1. Coming out is a political act, but it's also an expectation of the straight patriarchy. When people declare themselves publically as gay or lesbian, they place themselves in rigid categories that, historically, have been the targets of active discrimination. This discrimination is pervasive and real, even in progressive urban settings like Philadelphia, where a group of "well-dressed" white youth can attack a gay couple because they think that's okay. Coming out is a control mechanism that distinguishes the "abnormal" (non straight people) from the "normal" heterosexuals, reinforcing the dualism between homosexuality and heterosexuality that makes separate and unequal treatment possible.

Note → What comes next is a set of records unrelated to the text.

Predictions of a model fitted to DFT for possibly hypothetical materials

[ML-PBEsol + spin-orbit coupling] cubic Ti₃AsB [Pm3̄m, #221]: electrical resistivity at 300 K = 72 μΩ·cm
[ML-DFT-r2SCAN] rhombohedral ScThN₂ [R3̄m, #166]: electrical resistivity at 300 K = 20.5 μΩ·cm
[ML-DFT-r2SCAN] orthorhombic BaSi₆ [Cmcm, #63]: electrical resistivity at 300 K = 29.5 μΩ·cm
[ML-DFT-r2SCAN] monoclinic Sr₈Ga₂Ge [C2/m, #12]: electrical resistivity at 300 K = 120 μΩ·cm
[ML-DFT-PBEsol] tetragonal Ti₄VRh₃ [P4/mmm, #123]: electrical resistivity at 300 K = 36.6 μΩ·cm
[ML-DFT-PBEsol] orthorhombic Pd₅P₃ [Pnma, #62]: electrical resistivity at 300 K = 86 μΩ·cm
[ML-DFT-PBEsol] tetragonal GdNi₂B₂Co [I4/mmm, #139]: electrical resistivity at 300 K = 15.9 μΩ·cm
[ML-DFT-PBEsol] orthorhombic Zr₃Te₂S₃ [Pmmm, #47]: electrical resistivity at 300 K = 70 μΩ·cm
[ML-DFT-r2SCAN] orthorhombic GdPdIn [Pnma, #62]: electrical resistivity at 300 K = 48 μΩ·cm
[ML-DFT-r2SCAN] TaTc2 [P63/mmc]: electrical resistivity at 300 K = 126 μΩ·cm
[ML-DFT-PBEsol] trigonal Hf₂ZrSn₃ [P3̄m1, #164]: electrical resistivity at 300 K = 31.3 μΩ·cm
[ML-DFT-r2SCAN] orthorhombic SbPdSi [Pnma, #62]: electrical resistivity at 300 K = 33.9 μΩ·cm
[ML-DFT-r2SCAN] monoclinic Cr₆Rh₂O [P2₁/c, #14]: electrical resistivity at 300 K = 110 μΩ·cm
[ML-DFT-PBEsol] tetragonal Ti₄CrIr₃ [P4/mmm, #123]: electrical resistivity at 300 K = 24.6 μΩ·cm
[ML-DFT-r2SCAN] rhombohedral Ta₃N₂ [R3̄m, #166]: electrical resistivity at 300 K = 20.2 μΩ·cm
[ML-DFT-r2SCAN] LuMg2 [P63/mmc]: electrical resistivity at 300 K = 26.9 μΩ·cm
[ML-PBEsol + spin-orbit coupling] monoclinic Cu₂CTe₃ [C2/m, #12]: electrical resistivity at 300 K = 55 μΩ·cm
[ML-DFT-r2SCAN] HfSc2B6 [P6/mmm]: electrical resistivity at 300 K = 8.5 μΩ·cm
[ML-DFT-r2SCAN] cubic MnAl₂ [Fm3̄m, #225]: electrical resistivity at 300 K = 24.3 μΩ·cm
[ML-DFT-PBEsol] CrFeCoAl [P4/nmm]: electrical resistivity at 300 K = 59 μΩ·cm
[ML-DFT-r2SCAN] Ti2In2N [P-3m1]: electrical resistivity at 300 K = 25.9 μΩ·cm
[ML-DFT-r2SCAN] cubic Laves phase yttrium dialuminide: electrical resistivity at 300 K = 29.1 μΩ·cm
[ML-DFT-r2SCAN] hexagonal HoSc₃Mn₁₅Zn₅ [P6/mmm, #191]: electrical resistivity at 300 K = 105 μΩ·cm
[ML-DFT-r2SCAN] hexagonal Tb₂GaCo₂TeH₃ [P6₃/mmc, #194]: electrical resistivity at 300 K = 63 μΩ·cm
[ML-DFT-r2SCAN] DyYFe4 [F-43m]: electrical resistivity at 300 K = 36.0 μΩ·cm
[ML-DFT-PBEsol] rhombohedral LiGa₃ [R32, #155]: electrical resistivity at 300 K = 30.4 μΩ·cm
[ML-DFT-r2SCAN] Ti4NiZn [P4/mmm]: electrical resistivity at 300 K = 42.3 μΩ·cm
[ML-DFT-r2SCAN] rhombohedral MgIn₅S₈ [R3̄m, #166]: electrical resistivity at 300 K = 80 μΩ·cm
[ML-DFT-PBEsol] hexagonal IrNiAs [P6̄2m, #189]: electrical resistivity at 300 K = 40.5 μΩ·cm
[ML-DFT-r2SCAN] tetragonal Sc₂Si [I4/mcm, #140]: electrical resistivity at 300 K = 47 μΩ·cm
[ML-DFT-r2SCAN] rhombohedral Li₈Mg₂Ta₃Ge₈ [R3, #146]: electrical resistivity at 300 K = 61 μΩ·cm
[ML-PBEsol + spin-orbit coupling] Hf2Ga2N [P-1]: electrical resistivity at 300 K = 37.1 μΩ·cm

2. Coming out is hard to do if you aren't comfortable with rigid labels. While many people feel comfortable identifying as gay or lesbian, there are those who don't. Bisexuality is something that is often questioned or admonished because it makes it harder to put people into boxes. Some (including Sigmund Freud) would argue that bisexuality is humanity's natural sexual state. What prevents us from embracing bisexuality are fears instilled by society and generations of thought that have taught us that sex with people of the same sex is bad and that the heterosexual male-female couple is the ideal one. When we cast all that fear aside, it's easier to see that it's okay to fall on a fluid spectrum of sexuality. Labels can make that possibility hard.

3. Coming out isn't fun. For me, coming out over seven years ago didn't remove the weight of the world from my shoulders. Instead, it annoyed me beyond belief. In response, my father suggested that I reconsider my decision (as any professional wrestler at the time would), my mom started drinking more cosmos than usual, my older brother and close friend cried, my younger brother said he was shocked, and a childhood friend felt offended that I didn't tell her earlier. Only one friend looked me in the eyes and said, "You are beautiful," which might be the best thing anyone can offer in that situation.

For some people, I had done something wrong by telling them, since they clearly didn't want to know. For others, I had done something wrong by not telling them. Yet for some reason it was my responsibility to tell them. I hated that. I came out reluctantly, not feeling like I owed anyone anything, though they all seemed to be demanding something.

Ask yourself if you can remember the last time a straight person came up to you to break the news that he or she was heterosexual. No straight friend or family member of mine has ever done that with me (and here I am, riled and offended beyond belief). That's because their status quo sexuality is protected, exempt from being showcased for public display or derision.

4. Privacy is a vital human right. The right to privacy is enshrined in international human rights law and in constitutions worldwide. The fact that Michelson discards privacy is alarming, particularly when the right to privacy is what paved the way for major advances in gay rights like the ground-breaking decriminalization of homosexuality in Ireland in 1988 and ending the practice of discharging gay men from the armed forces in the United Kingdom in 1999. People's sex lives are theirs to enjoy, and no laws or obligations should force them to discuss personal information if they don't feel comfortable doing that, regardless of their motives.

5. Discrimination against gay people is real, even in unexpected places. In the United States, 18 out of 50 states currently offer no state-level protection for LGBTI employees (let's raise our glasses to the land of the free!). In the movie industry, one only has to look at the casting of recent blockbusters to see that informal gay discrimination is alive and well. How many movies out there have leading actors who are openly gay or lesbian in real life? Why do straight actors get praised for playing leading gay roles, when we don't let openly gay actors play leading straight ones? When can gay characters be their own people, rather than stereotyped secondary characters with predictable mannerisms and forms of speaking? (Let's not even mention the absence of trans actors on the silver screen, because that would be going way too far...)

For young actors like Jonathan Bennet who have played straight roles, there is still real incentive not to limit one's career possibilities when sexual orientation-based discrimination continues to influence casting decisions. Even if all gay and lesbian actors did come out, that still wouldn't change the way the game is played unless it is accompanied with serious political activism and structural changes within the heterosexual patriarchy that guarantee just practices based on equality.

The purpose of this piece isn't to deter people from coming out. Many of us who have done it wouldn't take it back, though I might have added a few more words and even a karate chop or two. The fact that people can and do come out and inspire other people to do the same is empowering on the individual level. But we do have to question the limitations of "coming out" and whether or not it should be the ultimate goal of LGBTI movements. A more utopic alternative might be a world where we all question the social constructions that have made "coming out" an obligatory act. It could be a world where heterosexuality isn't placed on a pedestal at the expense of all other forms of sexual expression. It could be a world where we don't derive shock value from another actor or athlete's coming out story or cast people's sexual orientations into question just to boost the ratings of bad reality shows. It could be a world where, instead of calling each other out, we call each other beautiful and leave it at that.